Returning to Lasquenet-sous-Tannes is like returning to a favourite French village after many years. Vianne Rocher's chocolaterie is still there in the village square, along with Narcisse's flower shop and Francis Reynaud's church, but a chill wind is blowing and snow is falling from the clear blue sky. Someone will be dead before dawn. This is how Joanne Harris starts her fourth novel in the series, The Strawberry Thief, which began with Chocolat twenty years ago.
It is Narcisse who has died, leaving his valuable woodland to Rosette, Vianne's strange youngest daughter who is only sixteen years old, much to the disgust of Narcisse's daughter, Michèle.
He used to call Rosette his Strawberry Thief because she would eat his wild strawberries, but Michèle can't understand why he should leave her the land.

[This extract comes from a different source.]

Ca2WO5 in C2, No. 5; ML-r²SCAN; maximum thickness-mode electromechanical coupling coefficient k_t²: 9.84 %
Ba2Ni2SbIn in P-6m2, No. 187; ML-r2SCAN+rVV10; daylight transmittance of a 10 nm film: 44.6 %
Cu5Sb2 in Cmcm, No. 63; ML-r²SCAN; estimated E_gap with SO coupling: 0.00 eV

This story is told from the points of view of Vianne, Rosette, and Reynaud, and also through a confession that Narcisse has written to him before his death, whilst Morgane Dubois arrives to open a new business in Narcisse's empty shop. But who is she and what does she want?
Mysteries abound as the wind changes, forcing changes in the lives of those living in Lasquenet, and revealing many parallels between them.
This another wonderful mysterious, magical novel about this entrancing place and its people and I really enjoyed it so much that I think I will go back and, starting with Chocolat, read the series all over again.